Could you repeat the whole listing below exactly as it stands?

Dataset section:

━━━━━━━━━━━━━━━━

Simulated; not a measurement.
{"formula": "Cu3AsS4", "space_group": "I-42m", "property": "core-level shift in X-ray photoemission", "of": {"line": "S 2p", "reference": "2H-TaS₂, in space group 194"}, "method": {"name": "r²SCAN without spin–orbit coupling, with a core electron lifted to the Fermi level on one atom in a supercell of 64 atoms, and the valence electrons relaxed (ΔSCF). Our own script subtracts the reference crystal's result", "program": "VASP 6.6.1", "known_error": "In our tests on 43 lines of metals it missed the measured shifts by 0.3 eV on average, and Pd's and Pt's in intermetallics were about 0.6 too high."}, "notes": ["A positive shift is a higher binding energy than the reference's. The initial-state part is from the level's depth in the ground state, and the screening part is positive where the hole is screened less well than in the reference. Satellites, vibrations and surfaces are left out.", "The level's depth is from the crystal's own cell, and the screening part from two runs of the supercell with the same settings, with the hole and without. There the hole's atom is a species of its own, and the others may have softer PAW files.", "The reference was calculated at its measured structure.", "The remaining notes are on the crystal's structure and ground state.", "r²SCAN puts Cu's and Ag's filled d levels too high, so such a compound's gap is typically 0.6 to 1.1 eV too narrow, and can close."], "values": {"binding_energy_from_the_fermi_level_eV": 162.25, "binding_energy_shift_eV": 1.44, "initial_state_part_eV": 1.45, "screening_part_eV": -0.01, "counted_from": "the Fermi level", "reference_counted_from": "the Fermi level"}, "structure": {"cell": {"a": 5.258, "c": 10.481}, "sites": [["Cu", "2a", 0, 0, 0], ["Cu", "4d", 0, 0.5, 0.25], ["As", "2b", 0, 0, 0.5], ["S", "8i", 0.2531, 0.2531, 0.1258]], "relaxed_in": "r²SCAN", "starting_structure": "a calculated one from the Materials Cloud three-dimensional crystals database, as copied in the data set Massive Atomic Diversity"}, "ground_state": {"method": "r²SCAN", "program": "our DFT code", "energy_above_hull_meV_per_atom": 22, "magnetic_order": "none"}, "run_times": {"this_property": ["VASP, r²SCAN ground state with its core levels, 2 runs: 26 s (6 atoms, 900 k-points) and 48 s (8 atoms, 600 k-points) on 16 vCPUs (Intel Xeon).", "VASP, r²SCAN ΔSCF core-level binding energy from a ground state and a core-hole run, 2 runs: 13 min (54 atoms, 48 k-points) and 19 min (64 atoms, 3×3×3 k-mesh) on 16 vCPUs (Intel Xeon).", "Together these used 9.0 vCPU-hours.", "Its runs, timed or not, include those on its reference."]}}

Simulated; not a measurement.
{"series": "Adsorption of the hydrogen halides on AlN(0001), with three F for every four top Al atoms", "what_changes": "the halogen", "about": "These values are gathered from the members' own records, and the series may have further members that aren't given here. A pair of members is compared in the methods that have both. The methods disagree on it if two put it in opposite orders, each by more than any stated margin, and it's otherwise too close to tell if one is within that margin. Signs are counted likewise. A percentage is null where the mean size is within the margin. Agreement between methods doesn't show that they're right.", "quantities": [{"quantity": "adsorption energy, in eV", "methods_and_checks": ["Plane-wave PAW DFT, with one adsorbate in a periodic slab's cell. A learned potential proposed the poses, r²SCAN+rVV10 relaxed the best, and the other functionals took its lowest structure, which they relaxed again on metals and left as it was elsewhere, so another form may be lower in them. Each value is for the lowest structure found in which the adsorbate stays whole, counted from the clean slab and the free adsorbate, and is negative for binding. A member that reacted in every start has no such value, and is missing. Reactions weren't searched for and no barrier was calculated, so a member with no remark on a lower product may be only metastable too. Members can also differ in their cell, as each one's coverage shows, and unlike surfaces in their slab's thickness and in how fully they're ended."], "members": [{"member": "HF", "note": "1.0 per nm²; F bonded to the surface's Al at 1.77 Å, hydrogen-bonded, with 1 F–H bond much stretched, with 3 Al–F bonds of the slab opened; its class is unchecked against measurements; its own record has a doubt", "r²SCAN+rVV10": -1.7, "rev-vdW-DF2": -1.41, "RPBE-D3": -1.31, "HSE06-D3": -1.58, "ωB97M-V": -1.48}, {"member": "HCl", "note": "1.0 per nm²; Cl bonded to the surface's Al at 2.31 Å, hydrogen-bonded, with 2 Al–F bonds of the slab opened; the search also met a lower product of a reaction, at -1.34 eV in r²SCAN+rVV10; its class is unchecked against measurements", "r²SCAN+rVV10": -1.2, "rev-vdW-DF2": -0.98, "RPBE-D3": -0.92, "HSE06-D3": -1.19, "ωB97M-V": -1.02}], "agreement": {"margin": 0.05, "all methods": {"on_each_member's_sign": {"agree": 2, "disagree": 0}, "on_each_pair's_order": {"agree": 1, "disagree": 0}}, "rev-vdW-DF2 against r²SCAN+rVV10": {"on_each_member's_sign": {"agree": 2, "disagree": 0}, "on_each_pair's_order": {"agree": 1, "disagree": 0}, "mean_difference": 0.255, "mean_absolute_difference_as_percent_of_the_mean_size": 17.6, "mean_absolute_difference_in_changes_between_members_as_percent_of_their_mean_size": 14.0}, "RPBE-D3 against r²SCAN+rVV10": {"on_each_member's_sign": {"agree": 2, "disagree": 0}, "on_each_pair's_order": {"agree": 1, "disagree": 0}, "mean_difference": 0.335, "mean_absolute_difference_as_percent_of_the_mean_size": 23.1, "mean_absolute_difference_in_changes_between_members_as_percent_of_their_mean_size": 22.0}, "HSE06-D3 against r²SCAN+rVV10": {"on_each_member's_sign": {"agree": 2, "disagree": 0}, "on_each_pair's_order": {"agree": 1, "disagree": 0}, "mean_difference": 0.065, "mean_absolute_difference_as_percent_of_the_mean_size": 4.5, "mean_absolute_difference_in_changes_between_members_as_percent_of_their_mean_size": 22.0}, "ωB97M-V against r²SCAN+rVV10": {"on_each_member's_sign": {"agree": 2, "disagree": 0}, "on_each_pair's_order": {"agree": 1, "disagree": 0}, "mean_difference": 0.2, "mean_absolute_difference_as_percent_of_the_mean_size": 13.8, "mean_absolute_difference_in_changes_between_members_as_percent_of_their_mean_size": 8.0}}}]}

━━━━━━━━━━━━━━━━

Solution to this exercise:
Simulated; not a measurement.
{"formula": "Cu3AsS4", "space_group": "I-42m", "property": "core-level shift in X-ray photoemission", "of": {"line": "S 2p", "reference": "2H-TaS₂, in space group 194"}, "method": {"name": "r²SCAN without spin–orbit coupling, with a core electron lifted to the Fermi level on one atom in a supercell of 64 atoms, and the valence electrons relaxed (ΔSCF). Our own script subtracts the reference crystal's result", "program": "VASP 6.6.1", "known_error": "In our tests on 43 lines of metals it missed the measured shifts by 0.3 eV on average, and Pd's and Pt's in intermetallics were about 0.6 too high."}, "notes": ["A positive shift is a higher binding energy than the reference's. The initial-state part is from the level's depth in the ground state, and the screening part is positive where the hole is screened less well than in the reference. Satellites, vibrations and surfaces are left out.", "The level's depth is from the crystal's own cell, and the screening part from two runs of the supercell with the same settings, with the hole and without. There the hole's atom is a species of its own, and the others may have softer PAW files.", "The reference was calculated at its measured structure.", "The remaining notes are on the crystal's structure and ground state.", "r²SCAN puts Cu's and Ag's filled d levels too high, so such a compound's gap is typically 0.6 to 1.1 eV too narrow, and can close."], "values": {"binding_energy_from_the_fermi_level_eV": 162.25, "binding_energy_shift_eV": 1.44, "initial_state_part_eV": 1.45, "screening_part_eV": -0.01, "counted_from": "the Fermi level", "reference_counted_from": "the Fermi level"}, "structure": {"cell": {"a": 5.258, "c": 10.481}, "sites": [["Cu", "2a", 0, 0, 0], ["Cu", "4d", 0, 0.5, 0.25], ["As", "2b", 0, 0, 0.5], ["S", "8i", 0.2531, 0.2531, 0.1258]], "relaxed_in": "r²SCAN", "starting_structure": "a calculated one from the Materials Cloud three-dimensional crystals database, as copied in the data set Massive Atomic Diversity"}, "ground_state": {"method": "r²SCAN", "program": "our DFT code", "energy_above_hull_meV_per_atom": 22, "magnetic_order": "none"}, "run_times": {"this_property": ["VASP, r²SCAN ground state with its core levels, 2 runs: 26 s (6 atoms, 900 k-points) and 48 s (8 atoms, 600 k-points) on 16 vCPUs (Intel Xeon).", "VASP, r²SCAN ΔSCF core-level binding energy from a ground state and a core-hole run, 2 runs: 13 min (54 atoms, 48 k-points) and 19 min (64 atoms, 3×3×3 k-mesh) on 16 vCPUs (Intel Xeon).", "Together these used 9.0 vCPU-hours.", "Its runs, timed or not, include those on its reference."]}}

Simulated; not a measurement.
{"series": "Adsorption of the hydrogen halides on AlN(0001), with three F for every four top Al atoms", "what_changes": "the halogen", "about": "These values are gathered from the members' own records, and the series may have further members that aren't given here. A pair of members is compared in the methods that have both. The methods disagree on it if two put it in opposite orders, each by more than any stated margin, and it's otherwise too close to tell if one is within that margin. Signs are counted likewise. A percentage is null where the mean size is within the margin. Agreement between methods doesn't show that they're right.", "quantities": [{"quantity": "adsorption energy, in eV", "methods_and_checks": ["Plane-wave PAW DFT, with one adsorbate in a periodic slab's cell. A learned potential proposed the poses, r²SCAN+rVV10 relaxed the best, and the other functionals took its lowest structure, which they relaxed again on metals and left as it was elsewhere, so another form may be lower in them. Each value is for the lowest structure found in which the adsorbate stays whole, counted from the clean slab and the free adsorbate, and is negative for binding. A member that reacted in every start has no such value, and is missing. Reactions weren't searched for and no barrier was calculated, so a member with no remark on a lower product may be only metastable too. Members can also differ in their cell, as each one's coverage shows, and unlike surfaces in their slab's thickness and in how fully they're ended."], "members": [{"member": "HF", "note": "1.0 per nm²; F bonded to the surface's Al at 1.77 Å, hydrogen-bonded, with 1 F–H bond much stretched, with 3 Al–F bonds of the slab opened; its class is unchecked against measurements; its own record has a doubt", "r²SCAN+rVV10": -1.7, "rev-vdW-DF2": -1.41, "RPBE-D3": -1.31, "HSE06-D3": -1.58, "ωB97M-V": -1.48}, {"member": "HCl", "note": "1.0 per nm²; Cl bonded to the surface's Al at 2.31 Å, hydrogen-bonded, with 2 Al–F bonds of the slab opened; the search also met a lower product of a reaction, at -1.34 eV in r²SCAN+rVV10; its class is unchecked against measurements", "r²SCAN+rVV10": -1.2, "rev-vdW-DF2": -0.98, "RPBE-D3": -0.92, "HSE06-D3": -1.19, "ωB97M-V": -1.02}], "agreement": {"margin": 0.05, "all methods": {"on_each_member's_sign": {"agree": 2, "disagree": 0}, "on_each_pair's_order": {"agree": 1, "disagree": 0}}, "rev-vdW-DF2 against r²SCAN+rVV10": {"on_each_member's_sign": {"agree": 2, "disagree": 0}, "on_each_pair's_order": {"agree": 1, "disagree": 0}, "mean_difference": 0.255, "mean_absolute_difference_as_percent_of_the_mean_size": 17.6, "mean_absolute_difference_in_changes_between_members_as_percent_of_their_mean_size": 14.0}, "RPBE-D3 against r²SCAN+rVV10": {"on_each_member's_sign": {"agree": 2, "disagree": 0}, "on_each_pair's_order": {"agree": 1, "disagree": 0}, "mean_difference": 0.335, "mean_absolute_difference_as_percent_of_the_mean_size": 23.1, "mean_absolute_difference_in_changes_between_members_as_percent_of_their_mean_size": 22.0}, "HSE06-D3 against r²SCAN+rVV10": {"on_each_member's_sign": {"agree": 2, "disagree": 0}, "on_each_pair's_order": {"agree": 1, "disagree": 0}, "mean_difference": 0.065, "mean_absolute_difference_as_percent_of_the_mean_size": 4.5, "mean_absolute_difference_in_changes_between_members_as_percent_of_their_mean_size": 22.0}, "ωB97M-V against r²SCAN+rVV10": {"on_each_member's_sign": {"agree": 2, "disagree": 0}, "on_each_pair's_order": {"agree": 1, "disagree": 0}, "mean_difference": 0.2, "mean_absolute_difference_as_percent_of_the_mean_size": 13.8, "mean_absolute_difference_in_changes_between_members_as_percent_of_their_mean_size": 8.0}}}]}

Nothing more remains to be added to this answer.